Today you can also use the unipath package which was based on path.py: http://sluggo.scrapping.cc/python/unipath/
>>> from unipath import Path
>>> absolute_path = Path('mydir/myfile.txt').absolute()
Path('C:\\example\\cwd\\mydir\\myfile.txt')
>>> str(absolute_path)
C:\\example\\cwd\\mydir\\myfile.txt
>>>
I would recommend using this package as it offers a clean interface to common os.path utilities.
You can use this to get absolute path of a specific file.
from pathlib import Path
fpath = Path('myfile.txt').absolute()
print(fpath)
Given a path such as mydir/myfile.txt, how do I find the file's absolute path relative to the current working directory in Python?
I would do it like this,
import os.path
os.path.join( os.getcwd(), 'mydir/myfile.txt' )

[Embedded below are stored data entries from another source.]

GaAs0.875Sb0.125/AlAs0.6875P0.3125 heterojunction, pseudomorphic on GaAs(001) | ML-HSE06 with spin–orbit coupling | predicted second layer's gap: 1.93 eV
InAs0.125P0.875/GaP on GaAs(110) | ML-HSE06 with spin–orbit coupling | predicted second layer's gap: 1.71 eV
Mg0.3125Zn0.6875O/Al0.4375Ga0.5625N heterojunction, pseudomorphic on ZnO(0001) | ML-HSE06 with spin–orbit coupling | predicted second layer's gap: 3.58 eV
In0.5625Ga0.4375As/In0.75Al0.25As0.9375P0.0625 heterojunction, pseudomorphic on In0.625Al0.375As(001) | ML-HSE06 with spin–orbit coupling | predicted second layer's gap: 0.92 eV
AlAs0.1875Sb0.8125/AlAs0.25Sb0.75 heterojunction, pseudomorphic on InP(001) | ML-HSE06 with spin–orbit coupling | predicted second layer's gap: 1.28 eV
CdS0.1875Se0.8125/Hg0.125Cd0.875Se0.0625Te0.9375 heterojunction, pseudomorphic on CdTe(001) | ML-HSE06 with spin–orbit coupling | predicted second layer's gap: 0.93 eV
In0.3125Al0.6875As/In0.875Ga0.125P heterojunction, pseudomorphic on GaP0.375Sb0.625(001) | ML-HSE06 with spin–orbit coupling | predicted second layer's gap: 1.39 eV
zinc selenide/Al0.5Ga0.5As heterojunction, pseudomorphic on ZnTe(001) | ML-HSE06 with spin–orbit coupling | predicted second layer's gap: 0.95 eV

# Properties predicted by machine learning (not calculations)

[ML-r2SCAN meta-GGA] Y4Mg6Ti2Ir11 [Pmma]: G = 73 GPa
[an ML model of the study of adsorption in HSE06 (starting from r2SCAN's structures)] Hf₂Zn₂GaAgS₈ [R-3, no. 148], (0001)-oriented surface: adsorption energy E_ads of CO calculated with the HSE06 hybrid functional = -0.51 eV
[ML-r2SCAN, quasi-harmonic to first order] CaIn₂Ga₂ [I4/mmm, no. 139]: r2SCAN-calculated average linear thermal expansivity at T = 300 K = 19.4 10⁻⁶/K
[ML-HSE06 hybrid DFT] BaAs8 [P-1]: estimated E_gap = 0.87 eV
[ML-r2SCAN meta-GGA] Os/diamond (111) metal-semiconductor junction: energy per unit interface area = 4.30 J m-2
[an ML model of a dielectric-dependent hybrid + spin-orbit coupling] β-Al0.5Ga1.5O3/β-Al1.25Ga0.75O3 on β-Ga2O3(001) (remark: this method failed a lab check): CBO (β-Al₁.₂₅Ga₀.₇₅O₃ relative to β-Al₀.₅Ga₁.₅O₃) = 0.72 eV
[ML-r2SCAN meta-GGA] amorphous SiYTaOxNy (Si:Y:Ta = 45:39:16, O:N = 66:34) (remark: a learned potential made the glass): estimated Eg including tail states = 3.00 eV
[ML-r2SCAN+rVV10] Mo5NiIr4 [P4/mmm]: E_f = -0.24 eV/atom
[ML-r2SCAN with HSE06 band edges] CaSc₂HfO₆ [R3, no. 146], Nb on the Hf site (remark: further charges may be stable): trap level Et − Ev (+1/0) = 4.28 eV
[ML-HSE06+D3] Rb2(NO2)Br [Amm2]: E_f = -1.28 eV/atom
[ML-r2SCAN meta-GGA] La₂ZrN₂Te₂ [I4/mmm, no. 139]: conduction-band effective mass = 0.38 m_e
[ML-r2SCAN meta-GGA] Zr [P6₃/mmc, no. 194], dilute Al dopant: heat of solution ΔH_sol from the pure element = -0.83 eV
[ML-r2SCAN meta-GGA] sodalite-type Mg₄P₆N₁₂S, (100)-oriented surface: valence band maximum below the vacuum level = 5.05 eV
[ML-r2SCAN+rVV10 with HSE06 band edges] orthorhombic Y₃TaO₇ (010)/rhombohedral IrF₃ (10-14) stack: VBO (Y₃TaO₇ relative to IrF₃) = -0.71 eV
[ML-r2SCAN+rVV10 with HSE06 band edges] Fm-3m Cu(111) on Pca21 ZrO2(110), fit 3 (remark: this method failed a lab check): n-type barrier height = 1.97 eV
[ML-HSE06 + spin-orbit coupling] interface of InAlAs (In content 43.75%) with In₀.₀₆₂₅Al₀.₆₂₅Ga₀.₃₁₂₅As₀.₄₃₇₅Sb₀.₅₆₂₅ (substrate: GaAs(001)) (remark: this method failed a lab check): CBO (In₀.₀₆₂₅Al₀.₆₂₅Ga₀.₃₁₂₅As₀.₄₃₇₅Sb₀.₅₆₂₅ relative to In₀.₄₃₇₅Al₀.₅₆₂₅As) = 0.02 eV
[ML-r2SCAN with HSE06 band edges] Ba₃WO₆ [P2₁/c, no. 14], W on the Ba site, optimal growth conditions for forming the defect (remark: further charges may be stable): formation energy for EF in the middle of the band gap = -1.03 eV
[ML-r2SCAN+rVV10] bilayer MnGa2S4 (remark: this method failed a lab check): work of adhesion (Wad) = 0.298 J m-2
[ML-r2SCAN meta-GGA] Sr2LaMg2O7 [I4/mmm]: bulk modulus B0 = 116 GPa
[ML-HSE06 hybrid DFT] Ti2SiGeC4 [Pmn21], (110) surface, from the bulk band edges: valence band maximum below the vacuum level = 5.13 eV
[ML-r2SCAN+rVV10 with HSE06 band edges] Ni (001) on LaScO₃ (100): n-type barrier height = 2.27 eV
[an ML model of the study of adsorption in HSE06+D4 (starting from r2SCAN's structures)] Ca₂MoO₄ [I4/mmm, no. 139], (001)-oriented surface: HSE06+D4 adsorption energy of hydrogen = -0.12 eV
[ML-r2SCAN+rVV10 with HSE06 band edges] Ga (010) on CaMoO₄ (001): n-type barrier height = 0.53 eV
[ML-r2SCAN meta-GGA] aluminum strontium oxide glass (Al₀.₅₈Sr₀.₄₂O₁.₂₉) (remark: a learned potential made the glass): static k value = 10.3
{"compound": "face-centered cubic Pt", "system": "indium dissolved at low concentration", "method": "ML-r²SCAN", "enthalpy of dissolution of the solute from its elemental form [eV]": -1.69}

Predictions of a model fitted to DFT (not simulated directly):

Hf (0001)/VB (101) by ML-r2SCAN+rVV10 (remark: this method failed a lab check) → work of separation W_sep 4.64 J/m2
ScHfSbO6 (P312) by ML-r2SCAN+rVV10 → compression modulus 188 GPa
AgCd2GaS4 (I-42m) by ML-r2SCAN+rVV10 → κ_L (avg., isotopically pure, 300 K, r2SCAN-BTE) 2.00 W/(m K)
monoclinic CuRh4Ni5 (C2/m) by ML-DFT (PBEsol) → compression modulus 241 GPa
Cmc21 Ca3Ti2O7(100) on C2221 Y3TaO7(010) by ML-r2SCAN+rVV10 (remark: this method failed a lab check) → work of separation W_sep 1.18 J/m2
InSiBS5 (P3) by ML-r2SCAN+rVV10 → predicted electronic band gap 2.04 eV
Mo2B (101) grown on Sb2Se3 (101) by ML-r2SCAN+rVV10 (remark: this method failed a lab check) → work of separation W_sep 2.55 J/m2
Al0.35Si0.35Hf0.21Mg0.09O1.735 glass by ML-r2SCAN+rVV10 (remark: a learned potential made the glass) → E 109 GPa
Mg2SiO4 (R-3), (21-31) surface by ML-r2SCAN+U → surface energy 1.38 J/m2
tetragonal Au2Ba4N (I4_1/amd), (101)-oriented surface by ML-r2SCAN meta-GGA → surface energy 0.38 J/m2
Cs2KSc9Hf6N18 (P-31m) by ML-r2SCAN meta-GGA → predicted electronic band gap 0.99 eV
Cu4GaC2 (Cmcm) by ML-r2SCAN meta-GGA → intraband plasma frequency 4.60 eV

Estimates, from a fitted model

# ML-estimated C33 [GPa]; ML-estimated hardness [gigapascals]; ML-estimated Young's modulus [GPa]; ML-estimated bulk modulus [gigapascals]; ML-estimated enthalpy of formation [eV atom⁻¹]
LiB$_{6}$ (lithium boride): 300 27.8 312 160 -0.25
BeP2: 170 10.6 163 80 -0.44
ZrSe$_{1.25}$S$_{0.75}$: 41 2.00 60 37 -1.6
HgP (mercury phosphide): 67 2.14 58 44 -0.02
La$_{3}$ZnZr$_{6}$F$_{35}$ (lanthanum zinc zirconium fluoride): 90 3.90 70 51 -4.0
intermetallic Tm$_{0.3}$Ti$_{0.7}$: 140 2.00 92 78 -0.03
NO$_{4}$Yb: 120 3.26 84 76 -1.8
H$_{3}$NdSe$_{3}$: 49 1.60 36.8 27 -0.9
Mg0.96Mn0.04O2H2: 49 3.48 87 41 -1.9
CrCoO$_{2}$ (chromium cobalt oxide): 400 8.9 196 180 -1.8
SeS2: 60 0.57 18.9 11 0.00
Ti$_{0.3}$Hf$_{0.7}$B$_{1.97}$ (titanium hafnium boride): 460 22.8 555 250 -1.1
intermetallic KBi$_{3}$: 54 0.51 28.1 31 -0.27
Ge$_{2}$O: 77 4.31 64 43 -0.78
Rb$_{3}$Mn$_{2}$I$_{7}$ (rubidium manganese iodide): 26 0.447 15.4 13 -1.3
CeRu2P2 (cerium ruthenium phosphide): 160 7.1 209 120 -1.1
{"formula": "YMnB", "sg": "Cmcm, orthorhombic", "xc": "ML-r2SCAN+rVV10", "maximum local magnetic moment [μ_B]": 3.01}
{"formula": "Ta2PtAl", "sg": "P4/mmm, tetragonal", "xc": "ML-r2SCAN", "Debye temperature [K]": 277}
{"formula": "Cr8La4O3", "sg": "C2/m, monoclinic", "xc": "ML-r2SCAN", "minimum unscreened plasma frequency [eV]": 0.87}
{"formula": "NaYCoWO6", "sg": "P21, monoclinic", "xc": "ML-r2SCAN+U", "energy of the lowest non-ferromagnetic order relative to the ferromagnetic state [meV per magnetic atom]": -3}
{"formula": "Ba4As2O (001) [I4/mmm]/BiSe2 (100) [C2/m] interface", "xc": "ML-r2SCAN+rVV10", "shortest nearest-neighbor distance across the interface [Å]": 2.58}
{"formula": "Bi6C3O2Se", "sg": "C2/m", "xc": "ML-r2SCAN", "R(633 nm) [%]": 41.6}
{"formula": "LiInHfCl6", "sg": "P-31c, trigonal", "xc": "ML-r2SCAN+rVV10", "bandgap calculated with spin–orbit coupling (SOC) [eV]": 2.78}
{"formula": "AgGaTeS", "sg": "Cc, monoclinic", "xc": "ML-r2SCAN", "average phonon frequency ⟨ω⟩ [cm-1]": 152}
{"formula": "VRu", "sg": "P4/nmm, tetragonal", "xc": "ML-r2SCAN", "absolute value of the spin polarization at EF [%]": 21.1}
{"formula": "Mg3Pt5Ge", "sg": "P4/nmm", "xc": "ML-r2SCAN", "R(450 nm) [%]": 56.0}
{"formula": "BaNbO(PO4)", "sg": "Pnma", "xc": "ML-r2SCAN", "estimated min. direct gap [eV]": 0.82}
{"formula": "BaZrSb2", "sg": "R-3m, rhombohedral", "xc": "ML-r2SCAN+rVV10", "density of states at the Fermi level [per eV per atom]": 0.188}
{"formula": "CH4RbN3", "sg": "Pnma, orthorhombic", "xc": "ML-HSE06", "linear birefringence": 0.120}
{"formula": "Ca2SnS3(SH)2", "sg": "C2/m, monoclinic", "xc": "ML-r2SCAN", "atomization energy per atom [eV per atom]": 3.89}
{"formula": "La2Mg2FeIrPd2Rh2", "sg": "R3m, rhombohedral", "xc": "ML-r2SCAN", "solar absorptivity of the opaque material [%]": 42.2}
{"formula": "Zn16Si8O31S", "sg": "P1, triclinic", "xc": "ML-r2SCAN", "electron effective mass along [001] [m0]": 0.41}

yttrium oxide (Y$_2$O$_3$) in P-3m1, #164, vanadium atom occupying an Y lattice site by ML-r2SCAN with HSE06 band edges (remark: further charges may be stable) -> transition level above valence band (0/-1) 4.33 eV
zirconium tetrafluoride (ZrF$_4$) in P2$_1$/c, #14, Nb atom occupying a Zr lattice site (NbZr) by ML-r2SCAN with HSE06 band edges (remark: further charges may be stable) -> transition level above valence band (0/-1) 7.63 eV
CsPSe$_2$ in Pbca, #61, Se on the P site (SeP) by ML-r2SCAN+rVV10 with HSE06 band edges (remark: further charges may be stable) -> transition level above valence band (0/-1) 0.95 eV
strontium orthosilicate (Sr$_2$SiO$_4$) in P-3m1, #164, Li atom occupying a Sr lattice site (LiSr) by ML-r2SCAN with HSE06 band edges (remark: further charges may be stable) -> transition level above valence band (0/-1) 1.61 eV
molybdenum diselenide (MoSe$_2$) in P6$_3$/mmc, #194, Nb atom occupying a Mo lattice site (NbMo) by ML-r2SCAN+rVV10 with HSE06 band edges (remark: further charges may be stable) -> transition level above valence band (0/-1) 0.10 eV
AgAuSe in Cmcm, #63, N atom occupying a Se lattice site (NSe) by ML-DD-RSH-CAM (remark: further charges may be stable) -> transition level above valence band (0/-1) 0.51 eV
Sn$_2$OIF in P2$_1$/c, #14, missing Sn atom (VSn) by ML-HSE06 (remark: further charges may be stable) -> transition level above valence band (0/-1) 0.31 eV
NaBe$_4$Pd$_2$IBr$_{12}$ in Cm, #8, Li atom occupying a Be lattice site (LiBe) by ML-HSE06 (remark: further charges may be stable) -> transition level above valence band (0/-1) 0.63 eV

| crystal | symmetry | system | method | remark | result |
|---|---|---|---|---|---|
| SrCaPdMg | Amm2 | - | ML-r2SCAN | - | bulk modulus B 30.4 GPa |
| Hf₃N₂Cl₂ | P2/m | - | ML-r2SCAN | - | bulk modulus B 56 GPa |
| CsRbLi₂In₄Te₄S₄ | P1̄ | - | ML-r2SCAN+rVV10 | - | predicted electronic band gap 2.16 eV |
| Ca2MgBe6Al3As9 | P63 | - | ML-DD-r2SCANH with spin-orbit coupling | - | predicted electronic band gap 1.46 eV |
| indium nitride (112̄0) [P6₃mc] covered by potassium hexafluorosilicate (111) [Fm3̄m] | - | - | ML-r2SCAN+rVV10 with HSE06 band edges | - | valence-band offset (K₂SiF₆ minus InN) -5.01 eV |
| Mg₂ZnS₃ | Cc | O(S) | ML-r2SCAN with HSE06 band edges | further charges may be stable | (+/0) CTL above the VBM 0.10 eV |
| AlInGaP₃ | P1̄ | - | ML-HSE06 with spin-orbit coupling | - | predicted electronic band gap 2.12 eV |
| diboron triselenide (B₂Se₃) | R3̄c | - | ML-HSE06 | - | predicted electronic band gap 1.66 eV |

That returns '/home/ecarroll/mydir/myfile.txt'
if you are on a mac
import os
upload_folder = os.path.abspath("static/img/users")
this will give you a full path:
print(upload_folder)
will show the following path:
>>>/Users/myUsername/PycharmProjects/OBS/static/img/user
In case someone is using python and linux and looking for full path to file:
>>> path=os.popen("readlink -f file").read()
>>> print path
abs/path/to/file